Segment Start: Given text

Dreams of a white Christmas seem rather sketchy this year, with our temperatures fluctuating between above freezing to well below freezing. Slick roads and foggy conditions seem to be the norm.

However, these conditions are prime for some winter protection chores that a thick layer of snow would not allow.

One task that could be easily taken care of is wrapping your young, thin-skinned bark trees or your fruit trees. There are two reasons to protect these trees; the first is from rodent or rabbit damage.

These pests will chew the tender bark at the base of the tree during the winter months as a source of food, causing damage to critical plant tissue. The tree's bark layers contain critical plant tissue that transport nutrients and water up and down the tree. If damage is done to these layers, the tree becomes girdled and most likely will die if it encircles the trunk.

Another reason to wrap or protect young, tender trees is from sunscald.

Segment End: Given text

▸ Exercise requirements
According to the text on protecting young trees in winter, what do rodents and rabbits chew at the base of the tree as a source of food?

Segment Start: Exercise data

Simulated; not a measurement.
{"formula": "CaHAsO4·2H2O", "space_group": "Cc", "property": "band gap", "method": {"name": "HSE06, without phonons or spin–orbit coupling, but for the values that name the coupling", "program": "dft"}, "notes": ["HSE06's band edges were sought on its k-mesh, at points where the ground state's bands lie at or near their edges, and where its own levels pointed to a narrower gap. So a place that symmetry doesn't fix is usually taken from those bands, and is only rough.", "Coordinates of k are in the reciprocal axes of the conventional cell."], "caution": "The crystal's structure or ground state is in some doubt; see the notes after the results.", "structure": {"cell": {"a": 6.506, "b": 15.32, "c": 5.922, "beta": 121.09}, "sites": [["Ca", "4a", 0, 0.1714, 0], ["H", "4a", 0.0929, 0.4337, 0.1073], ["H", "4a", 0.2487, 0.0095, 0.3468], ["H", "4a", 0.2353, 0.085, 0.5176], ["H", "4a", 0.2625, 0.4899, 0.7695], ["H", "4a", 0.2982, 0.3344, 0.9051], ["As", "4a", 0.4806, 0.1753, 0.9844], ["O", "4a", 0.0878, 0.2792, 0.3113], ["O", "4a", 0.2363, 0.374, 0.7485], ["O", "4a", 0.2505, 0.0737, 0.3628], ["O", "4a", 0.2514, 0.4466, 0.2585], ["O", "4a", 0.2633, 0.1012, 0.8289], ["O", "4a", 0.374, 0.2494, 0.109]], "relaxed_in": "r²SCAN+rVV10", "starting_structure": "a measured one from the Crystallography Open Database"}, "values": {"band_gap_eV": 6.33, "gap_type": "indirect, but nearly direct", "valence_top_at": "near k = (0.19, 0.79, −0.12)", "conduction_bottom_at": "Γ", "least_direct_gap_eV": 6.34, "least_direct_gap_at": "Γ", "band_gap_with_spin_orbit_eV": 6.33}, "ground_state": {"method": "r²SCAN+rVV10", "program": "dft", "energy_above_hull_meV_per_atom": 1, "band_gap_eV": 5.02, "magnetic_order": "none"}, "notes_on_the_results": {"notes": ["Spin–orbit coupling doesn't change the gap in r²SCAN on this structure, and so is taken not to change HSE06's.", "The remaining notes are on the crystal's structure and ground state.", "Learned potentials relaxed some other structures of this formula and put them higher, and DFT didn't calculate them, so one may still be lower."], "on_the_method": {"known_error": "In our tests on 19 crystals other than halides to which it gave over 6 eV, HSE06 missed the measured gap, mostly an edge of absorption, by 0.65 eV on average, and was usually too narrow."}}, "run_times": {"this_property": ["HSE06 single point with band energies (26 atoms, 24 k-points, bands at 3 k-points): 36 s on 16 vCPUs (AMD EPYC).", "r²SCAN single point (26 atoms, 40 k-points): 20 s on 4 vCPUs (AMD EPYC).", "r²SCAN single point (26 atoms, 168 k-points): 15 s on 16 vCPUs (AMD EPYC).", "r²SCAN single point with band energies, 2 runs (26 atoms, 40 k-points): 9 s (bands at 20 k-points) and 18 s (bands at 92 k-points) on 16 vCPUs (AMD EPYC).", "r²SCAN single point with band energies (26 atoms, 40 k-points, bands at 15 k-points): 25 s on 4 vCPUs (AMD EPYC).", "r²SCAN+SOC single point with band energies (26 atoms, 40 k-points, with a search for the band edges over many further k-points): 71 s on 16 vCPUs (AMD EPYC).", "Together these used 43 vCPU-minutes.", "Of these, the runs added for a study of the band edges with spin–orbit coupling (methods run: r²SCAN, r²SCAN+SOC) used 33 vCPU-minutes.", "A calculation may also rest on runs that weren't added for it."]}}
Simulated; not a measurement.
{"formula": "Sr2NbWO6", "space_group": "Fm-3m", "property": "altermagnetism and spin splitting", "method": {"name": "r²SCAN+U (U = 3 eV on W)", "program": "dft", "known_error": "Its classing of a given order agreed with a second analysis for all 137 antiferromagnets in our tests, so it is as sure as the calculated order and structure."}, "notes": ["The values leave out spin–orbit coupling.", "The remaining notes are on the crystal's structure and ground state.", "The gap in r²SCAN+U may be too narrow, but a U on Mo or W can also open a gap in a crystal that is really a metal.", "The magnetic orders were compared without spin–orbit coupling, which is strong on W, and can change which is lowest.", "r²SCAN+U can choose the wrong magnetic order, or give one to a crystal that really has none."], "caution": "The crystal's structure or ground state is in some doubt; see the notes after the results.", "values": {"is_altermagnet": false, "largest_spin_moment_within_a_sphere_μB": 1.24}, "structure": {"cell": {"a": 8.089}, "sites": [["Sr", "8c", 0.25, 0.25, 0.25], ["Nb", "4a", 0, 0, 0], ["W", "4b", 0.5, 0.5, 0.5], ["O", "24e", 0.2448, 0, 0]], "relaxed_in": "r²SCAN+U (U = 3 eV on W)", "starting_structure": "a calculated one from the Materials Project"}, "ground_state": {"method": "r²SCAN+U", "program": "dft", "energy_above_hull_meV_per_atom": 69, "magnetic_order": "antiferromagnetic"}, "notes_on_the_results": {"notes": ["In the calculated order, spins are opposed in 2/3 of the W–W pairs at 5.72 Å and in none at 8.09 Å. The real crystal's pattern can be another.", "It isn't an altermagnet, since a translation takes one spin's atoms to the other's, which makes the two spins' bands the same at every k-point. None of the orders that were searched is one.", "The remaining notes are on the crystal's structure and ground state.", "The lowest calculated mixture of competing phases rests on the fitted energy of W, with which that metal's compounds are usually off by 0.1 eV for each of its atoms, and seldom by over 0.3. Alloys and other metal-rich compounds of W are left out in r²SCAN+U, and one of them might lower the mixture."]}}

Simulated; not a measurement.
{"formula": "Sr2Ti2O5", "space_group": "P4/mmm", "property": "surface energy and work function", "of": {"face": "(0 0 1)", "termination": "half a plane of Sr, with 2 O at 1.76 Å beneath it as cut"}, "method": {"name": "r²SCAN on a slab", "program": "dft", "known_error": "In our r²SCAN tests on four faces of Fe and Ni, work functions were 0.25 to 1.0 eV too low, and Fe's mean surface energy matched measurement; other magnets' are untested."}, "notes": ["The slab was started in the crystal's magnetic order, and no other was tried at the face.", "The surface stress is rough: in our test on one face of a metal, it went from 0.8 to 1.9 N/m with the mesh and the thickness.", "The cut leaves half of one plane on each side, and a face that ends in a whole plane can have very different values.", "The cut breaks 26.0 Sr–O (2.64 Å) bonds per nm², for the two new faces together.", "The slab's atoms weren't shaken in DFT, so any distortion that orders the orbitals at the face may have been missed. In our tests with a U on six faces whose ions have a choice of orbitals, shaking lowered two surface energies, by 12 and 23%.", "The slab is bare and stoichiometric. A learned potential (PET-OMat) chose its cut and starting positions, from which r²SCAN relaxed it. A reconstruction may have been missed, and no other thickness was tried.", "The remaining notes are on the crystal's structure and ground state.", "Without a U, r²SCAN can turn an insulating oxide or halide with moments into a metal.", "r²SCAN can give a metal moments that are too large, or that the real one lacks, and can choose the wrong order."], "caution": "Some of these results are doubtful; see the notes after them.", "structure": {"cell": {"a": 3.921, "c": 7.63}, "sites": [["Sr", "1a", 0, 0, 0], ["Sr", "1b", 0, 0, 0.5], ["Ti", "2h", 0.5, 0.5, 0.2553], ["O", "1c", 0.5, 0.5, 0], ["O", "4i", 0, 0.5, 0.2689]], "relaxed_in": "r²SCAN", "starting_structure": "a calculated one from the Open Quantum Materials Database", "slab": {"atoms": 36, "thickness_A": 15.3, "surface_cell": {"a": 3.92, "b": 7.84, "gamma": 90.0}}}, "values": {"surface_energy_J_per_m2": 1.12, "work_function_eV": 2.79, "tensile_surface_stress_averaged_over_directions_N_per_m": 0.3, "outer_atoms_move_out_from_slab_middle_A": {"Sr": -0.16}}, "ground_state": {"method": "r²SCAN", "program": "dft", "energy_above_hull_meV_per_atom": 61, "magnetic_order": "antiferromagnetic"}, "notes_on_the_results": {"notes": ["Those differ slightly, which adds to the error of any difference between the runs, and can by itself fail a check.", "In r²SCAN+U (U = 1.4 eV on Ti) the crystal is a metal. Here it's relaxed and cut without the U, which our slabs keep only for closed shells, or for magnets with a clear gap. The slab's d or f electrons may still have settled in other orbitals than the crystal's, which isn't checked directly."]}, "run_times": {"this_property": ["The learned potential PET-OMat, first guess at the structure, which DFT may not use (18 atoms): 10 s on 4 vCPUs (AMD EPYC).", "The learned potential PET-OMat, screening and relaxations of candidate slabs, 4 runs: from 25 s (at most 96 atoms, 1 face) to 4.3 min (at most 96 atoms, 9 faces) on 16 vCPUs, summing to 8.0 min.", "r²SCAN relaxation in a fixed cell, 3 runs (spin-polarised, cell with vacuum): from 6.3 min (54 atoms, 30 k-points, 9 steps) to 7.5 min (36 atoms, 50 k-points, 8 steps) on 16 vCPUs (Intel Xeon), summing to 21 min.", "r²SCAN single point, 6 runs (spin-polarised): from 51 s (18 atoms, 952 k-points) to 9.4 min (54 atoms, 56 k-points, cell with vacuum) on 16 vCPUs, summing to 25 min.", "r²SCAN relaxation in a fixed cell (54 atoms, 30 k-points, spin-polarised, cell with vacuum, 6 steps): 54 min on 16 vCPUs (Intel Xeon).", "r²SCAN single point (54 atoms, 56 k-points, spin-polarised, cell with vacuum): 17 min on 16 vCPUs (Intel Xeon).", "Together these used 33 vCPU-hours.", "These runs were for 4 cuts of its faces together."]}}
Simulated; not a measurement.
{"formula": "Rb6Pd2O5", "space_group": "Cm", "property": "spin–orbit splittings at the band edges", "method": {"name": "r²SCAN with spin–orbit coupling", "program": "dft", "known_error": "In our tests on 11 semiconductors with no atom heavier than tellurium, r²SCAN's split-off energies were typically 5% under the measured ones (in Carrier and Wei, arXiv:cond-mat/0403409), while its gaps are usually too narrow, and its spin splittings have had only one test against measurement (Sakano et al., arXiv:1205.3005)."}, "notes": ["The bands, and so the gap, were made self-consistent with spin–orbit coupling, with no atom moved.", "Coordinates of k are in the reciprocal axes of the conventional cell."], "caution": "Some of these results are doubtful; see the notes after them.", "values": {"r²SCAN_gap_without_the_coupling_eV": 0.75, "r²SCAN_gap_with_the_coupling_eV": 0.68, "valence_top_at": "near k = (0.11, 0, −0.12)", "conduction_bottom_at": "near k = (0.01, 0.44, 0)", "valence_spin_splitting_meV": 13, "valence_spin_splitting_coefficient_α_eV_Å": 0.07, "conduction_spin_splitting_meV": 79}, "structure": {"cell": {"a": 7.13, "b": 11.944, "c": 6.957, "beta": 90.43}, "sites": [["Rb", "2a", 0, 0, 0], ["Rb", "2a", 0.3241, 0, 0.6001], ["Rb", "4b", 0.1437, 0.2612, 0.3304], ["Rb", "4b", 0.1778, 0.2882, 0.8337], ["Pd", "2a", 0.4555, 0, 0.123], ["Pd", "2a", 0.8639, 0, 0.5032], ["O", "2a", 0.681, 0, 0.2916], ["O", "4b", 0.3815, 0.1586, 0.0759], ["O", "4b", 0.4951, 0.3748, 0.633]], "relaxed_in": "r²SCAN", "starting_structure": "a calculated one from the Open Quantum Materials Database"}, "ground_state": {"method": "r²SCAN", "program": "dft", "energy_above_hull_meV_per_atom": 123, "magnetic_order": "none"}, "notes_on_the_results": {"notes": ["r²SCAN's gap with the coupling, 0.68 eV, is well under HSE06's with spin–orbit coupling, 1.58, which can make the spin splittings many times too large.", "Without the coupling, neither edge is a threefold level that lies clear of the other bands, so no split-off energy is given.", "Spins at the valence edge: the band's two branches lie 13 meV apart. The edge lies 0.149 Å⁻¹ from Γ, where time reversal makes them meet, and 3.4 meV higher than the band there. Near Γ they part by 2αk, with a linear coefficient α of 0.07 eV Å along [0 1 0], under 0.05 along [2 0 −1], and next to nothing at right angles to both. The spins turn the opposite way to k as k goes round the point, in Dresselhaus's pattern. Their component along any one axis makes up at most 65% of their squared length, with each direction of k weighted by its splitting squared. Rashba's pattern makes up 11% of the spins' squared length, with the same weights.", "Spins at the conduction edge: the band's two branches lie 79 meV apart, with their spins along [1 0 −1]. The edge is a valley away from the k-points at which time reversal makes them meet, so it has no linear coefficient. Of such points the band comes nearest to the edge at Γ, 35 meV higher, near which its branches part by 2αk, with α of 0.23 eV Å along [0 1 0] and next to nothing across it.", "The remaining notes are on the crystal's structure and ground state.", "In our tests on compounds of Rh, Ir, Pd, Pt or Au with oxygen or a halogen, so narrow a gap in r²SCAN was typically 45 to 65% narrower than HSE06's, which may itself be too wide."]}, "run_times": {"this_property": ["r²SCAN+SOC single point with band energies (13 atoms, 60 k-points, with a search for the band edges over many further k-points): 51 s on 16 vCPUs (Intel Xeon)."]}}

Segment End: Exercise data

▸ Solution
The tender bark.